Democrat Ken Hodges holds several events each month promoting support from GOP officials, including an appearance this week involving three Republican district attorneys who are backing his campaign. And Republican Sam Olens has eagerly appealed to Democrats, picking up key endorsements while reaching out to minority groups and independents.
The cross-party support could come in handy in the down-ticket race for one of Georgia's most powerful positions. There hasn't been a wide-open race for the attorney general seat in more than 60 years, and the victor will help shape Georgia's policy and defend its laws in court for years to come.

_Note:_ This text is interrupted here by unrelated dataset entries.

ReNi5Al in P4/mmm, no. 123 by PBEsol → density ρ 9.780 g/cm3, average nearest-neighbour interatomic distance 2.463 Å, lattice parameter a 3.518 Å, lattice parameter c 6.951 Å, average distance from the Re site to its 12 nearest neighbors 2.491 Å
BaLaO6I in P312, no. 149 by PBEsol → average volume per atom 17.5 A^3/atom
Sr2GeO2S2 in C2/m, no. 12 by LDA (remark: doubtful) → hole conductivity effective mass (directional harmonic mean) 1.086 m_e
ordered CdSe0.5Te0.5 in Pmmn, no. 59 by BLYP → electronic DOS in a window of about ±0.2 eV centered on the Fermi energy 0.327 states/eV per atom
Cr6GaP in Pm-3, no. 200 by r2SCAN+rVV10 → average volume per atom 11.2 A^3/atom
ordered Cd0.25Mg0.5Zn0.25Te in Pmm2, no. 25 by PBEsol → low-frequency dielectric constant 9.6
Fe4P5O13 in P-1, no. 2 by r²SCAN (remark: not the ground state) → magnetic moment per atom 0.86 μB per atom
PdIn in Pm-3m, no. 221, biaxially strained by +1.5% in the (111) plane by PBEsol → electronic DOS in a window of about ±0.2 eV centered on the Fermi energy 0.357 states/eV per atom, avg. Fermi velocity v_F 9.815 10⁵ m/s, average in-plane stress (σ_xx + σ_yy)/2 (tensile > 0) 3.082 GPa
HoCsSe2 in R-3m, no. 166 by PBEsol → magnetic moment per atom 1.00 μB per atom
Sn2NiF6 in P-3, no. 147, spins antiparallel between neighbouring (0001) planes by r2SCAN+rVV10 → average volume per atom 13.8 A^3/atom
C4H4N8 in P2_1/c, no. 14, at 2 GPa by r2SCAN+D3(BJ) → lattice parameter a 7.291 Å, b lattice parameter 5.088 Å, lattice parameter c 8.960 Å, density ρ 1.859 g/cm3, average nearest-neighbour interatomic distance 1.185 Å, minimum first-shell distance around N 1.247 Å [experiment: C4H4N8 (P21/c): a = 7.488, b = 5.266 Å (single crystal, 93 K, single-crystal X-ray diffraction, on the paper's own axes)]
SnSiO4 in P312, P312 order with 88% unlike pairs by MACE-MPA-0+D3(BJ) (machine-learned potential) → heat of formation -2.20 eV atom⁻¹
Cs2InF5 in P4/mmm, no. 123 by SevenNet-l3i5 (machine-learned potential) → average volume per atom 24.7 A^3/atom
CClF3 in Cmc21, at 1 GPa by rVV10 → average volume per atom 14.3 A^3/atom
Rb4F3Br in Pmmm by SevenNet-l3i5 (machine-learned potential) → lowest zone-center optical phonon frequency (negative if imaginary) -40.32 1/cm
YGaN2 in P-3m1, no. 164 by SevenNet-l3i5 (machine-learned potential) → average volume per atom 12.3 A^3/atom
VCr7 in I4/mmm, no. 139 by HISS → electronic DOS in a window of about ±0.2 eV centered on the Fermi energy 0.407 states/eV per atom
ordered Hf0.25Ti0.75O2 in Cm, no. 8, +2% (001) biaxial strain, out-of-plane dimension fixed by PBEsol → strain energy 11.07 meV per atom, average in-plane stress (σ_xx + σ_yy)/2 (tensile > 0) 7.436 GPa
Pt3Ni3Cd2 in Pmmm, no. 47 by HSE06 → average volume per atom 15.1 A^3/atom
CsTiSe2 in C2/c, no. 15, -3% (100) biaxial strain, out-of-plane dimension fixed by r²SCAN (remark: doubtful) → m_e* 1.97 m_e
KMnF2Cl2 in P4/mmm, no. 123 by PBEsol+DMFT → maximum dynamically screened moment of a d shell in the paramagnetic state 4.069 μB, largest equal-time local magnetic moment of any d shell 4.149 μB
Co2AgCuAl6 in P3m1, no. 156, at 6 GPa by r²SCAN → average volume per atom 14.0 A^3/atom
BaLiZnAl in R3m by HSE06 → electronic DOS in a window of about ±0.2 eV centered on the Fermi energy 0.325 states/eV per atom, avg. Fermi velocity v_F 5.559 10⁵ m/s
Fe3Al2Ga in P-3m1, no. 164 by r²SCAN (remark: doubtful; without LO-TO splitting) → highest-frequency Γ mode without LO–TO splitting 338 1/cm
Ni4Zn5 in I4/mmm by PET-OMat-S (machine-learned potential) → heat of formation -0.17 eV atom⁻¹
ordered Pd2AgMg0.5Zn0.5 in P4/mmm, no. 123 by PBEsol → bulk modulus B 145 GPa
CoNiAuAgSn4 in Cm by PBEsol → heat of formation -0.16 eV atom⁻¹
KNi2S2 in I4/mmm, no. 139 by WC → calculated E_gap 0.00 eV [experiment: band gap 0 eV (a metal, no gap)]
aluminum monoselenide (AlSe) in Pnnm, no. 58 by evGW@r2SCAN → calculated minimum direct band gap 3.007 eV, 50th-percentile optical transition energy 6.270 eV
Al7PAs4Sb2 in R3m, no. 160 by r²SCAN → C13 35.01 GPa, C33 144.1 GPa, C44 35.73 GPa, VRH Poisson's ratio 0.255, H_V (empirical estimate) 6.192 GPa, longitudinal sound velocity v_l (polycrystalline) 5.784 km s⁻¹
MgBe3Ge4P8 in C2, -2.25% biaxial strain in the (001) plane by r²SCAN → average volume per atom 18.0 A^3/atom
Ta2Co3Al in P4/mmm by TPSS → electronic DOS in a window of about ±0.2 eV centered on the Fermi energy 0.876 states/eV per atom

First-principles data

- Cu3Au-type ScPt3: BEEF-vdW lattice constant a 4.028 Å [experiment: a = 3.958 Å (diffraction)]
- C15 HfV2 in Fd-3m: LAK C33 192 GPa, C44 48.4 GPa, C66 70.1 GPa [experiment: C44 17 GPa (200 K, sound velocity)]
- Pd2ZrIn in Fm-3m, #225: HSEsol cell volume per atom 17.3 Å3/atom
- TbVO4 in I41/amd: HSE06 bulk modulus 138 GPa [experiment: bulk modulus 122 GPa (zircon, powder, 300 K, high-pressure synchrotron XRD)]
- Cs2KMnF6 in Fm-3m: revPBE+D3 E_f -2.72 eV per atom
- AlBr3 in P21/c, #14: r²SCAN0 lattice constant a 7.579 Å, unit cell dimension b 7.220 Å, c lattice constant 10.447 Å, ∠(a, c) 96.99 degrees
- Sc5Pb3 in P63/mcm: vdW-DF3-opt2 lattice constant a 8.480 Å, c lattice constant 6.127 Å [experiment: a = 8.467, c = 6.158 Å (diffraction)]
- alpha-Hf: BEEF-vdW isotropic shear modulus 58.0 GPa, Young's modulus (isotropic average) 148 GPa, ν (polycrystalline) 0.279, C11 189 GPa, C12 74.2 GPa, C13 69.7 GPa [experiment: shear modulus 55.8 GPa (polycrystal average from elastic constants), Young's modulus 138 GPa (hcp), Poisson's ratio 0.26 (hcp, 298 K), C11 181.1 GPa (single crystal, 298 K), C12 77.2 GPa (α, hcp, single crystal, 298 K, adiabatic), C13 66.1 GPa (α, hcp, single crystal, 298 K, adiabatic)]
- K3Ta2AsS11 in Cc, #9, on the r2SCAN structure: mTASK calculated energy gap 2.81 eV [experiment: optical gap 2.21 eV (powder, electronic absorption spectroscopy)]
- orthorhombic perovskite NaMgF3: r²SCAN+D3 calculated energy gap 8.15 eV
- clinopyroxene CaMgSi2O6: LDA cell volume per atom 10.6 Å3/atom [experiment: volume 10.98 Å³/atom (diffraction)]
- cubic perovskite KMnF3: revPBE isotropic shear modulus 24.1 GPa, Young's modulus (isotropic average) 62.6 GPa, ν (polycrystalline) 0.298, C11 85.7 GPa, C12 34.7 GPa, C13 34.7 GPa [experiment: shear modulus 32.5 GPa (VRH average of elastic constants of Aleksandrov et al.), Poisson's ratio 0.294 (perovskite, single crystal, 298 K, Hill average of single-crystal constants, ultrasonic pulse), C11 115.3 GPa (perovskite, 293 K, sound velocity), C12 39.7 GPa (perovskite, 293 K, sound velocity)]
- Cs-I: r²SCAN0 (remark: from a calculation that gave no moduli) C11 1.7 GPa, C12 2.1 GPa, C13 2.1 GPa, C33 1.7 GPa, C44 1.4 GPa, C66 1.4 GPa [experiment: C11 2.47 GPa (bcc), C12 2.06 GPa (cubic, single crystal, 78 K), C44 1.5 GPa (bcc, 298 K)]
- gupeiite (Fe3Si): PBE+D3 net spin moment 1.21 Bohr magnetons per atom [experiment: saturation moment per atom 1.15 μB (D0_3, polycrystal, 300 K, MPMS magnetometry)]
- rock-salt SrS in Fm-3m, #225: BEEF-vdW E_f -2.26 eV per atom [experiment: formation enthalpy -453 kJ/mol]
- orthorhombic SiP: r²SCAN+rVV10 energy of cohesion 4.35 eV per atom
- BaNd2ZnO5 in I4/mcm, #140: PBEsol cell volume per atom 14.4 Å3/atom [experiment: volume 14.72 Å³/atom (diffraction)]
- CaC2-type LuC2: revPBE+D3 E_f -0.19 eV per atom [experiment: formation enthalpy -117 kJ/mol (298 K)]
- α-Zn3P2 in P42/nmc, #137: revTPSS lattice constant a 8.007 Å, c lattice constant 11.255 Å [experiment: a = 8.1, c = 11.45 Å (tetragonal)]
- otavite (CdCO3): vdW-DF3-opt2 C33 100 GPa, C44 35.0 GPa, C66 44.6 GPa
- ilmenite NiTiO3 in R-3: revPBE+D3 (remark: D3 may have made this false) lattice constant a 5.043 Å, c lattice constant 13.700 Å [experiment: a = 5.044, c = 13.819 Å (ilmenite)]
- monoclinic ZrO2 in P21/c: revPBE+D3 cell volume per atom 11.7 Å3/atom [experiment: volume 11.72 Å³/atom (diffraction)]
- wurtzite BeO in P63mc: SCAN speed of sound for longitudinal waves 12.2 km s⁻¹, speed of sound (shear) 7.42 km s⁻¹, T_Debye 1284 K [experiment: longitudinal speed of sound 12.15 km/s (298 K), transverse speed of sound 7.411 km/s (wurtzite, 298 K, Hill average from single-crystal constants, ultrasonic pulse), Debye temperature 1173 K]
- zinc-blende AlAs in F-43m: OFR2 (remark: without LO-TO splitting) highest optical phonon frequency at Γ 356 cm-1 [experiment: highest zone-centre phonon 363 cm⁻¹ (zinc blende, Raman)]
- K3CdB5O10 in P21/c, #14: vdW-DF3-opt2 calculated direct band gap 3.86 eV
- Mn2ZnAs2 in P-3m1, #164: PBE+U Mn spin moment 4.35 μ_B
- CuSiO3·H2O in R-3, #148: LAK calculated direct band gap 2.02 eV [experiment: band gap 3.8 eV (rhombohedral dioptase, hexahydrate, powder, 300 K, UV-VIS reflectance)]
- NaH3Se2O6 in P21/c, #14, on the r2SCAN structure: QSGW calculated energy gap 8.78 eV [experiment: optical gap 4.9 eV (single crystal, 298 K, approximate value, optical absorption edge)]
- cubic ScF3: HSE06 C33 253 GPa, C44 19.5 GPa, C66 19.5 GPa
- TaFe2 in P63/mmc: RPBE net spin moment 0.33 Bohr magnetons per atom
- SrIn2As2 in P63/mmc, #194: PBE0 cell volume per atom 28.4 Å3/atom
- CsTmZnTe3 in Cmcm, #63, on the r2SCAN+rVV10 structure: PBEsol with ACBN0's U's (remark: 4f levels left out) calculated energy gap 1.99 eV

Election watchers are scratching their heads over why a flurry of officials have crossed party lines to support both candidates, but University of Georgia political scientist Charles Bullock said it's certainly made the race more captivating -- and unpredictable.
"Some individuals making the endorsements wouldn't do it for a higher-profile position like governor or senator," he said. "And maybe having a broader base than just your fellow partisans makes you more appealing to undecided voters."
The dueling endorsements have added a new dimension to the hotly competitive race. State officials say the race hasn't been open since Ellis Arnall left the post to run for governor in 1942. Since then all five attorneys general were all first appointed to their posts.
The rivals are also about even in campaign contributions. The latest filings show Olens has raised $1.37 million, with about $286,000 cash on hand. Hodges took in $1.31 million in campaign contributions and had more than $400,000 remaining.
Libertarian Don Smart, a Savannah attorney, is also vying for the job.
Hodges, a 45-year-old former Dougherty County district attorney, made a splash when he recently picked up the endorsement of former Rep. Bo Callaway, who became the first Georgia Republican elected to Congress since Reconstruction in 1964.
The ex-prosecutor was raised in Albany but recently moved to Atlanta.
Olens, a 53-year-old former Cobb County Commission chair, has his share of Democratic support. He has participated in conference calls with the NAACP and recruited several Democratic officials, including Lowndes County Commission Chair Ashley Paulk and former U.S. Sen. David Gambrell, who was appointed to the Senate in 1971 by President Jimmy Carter.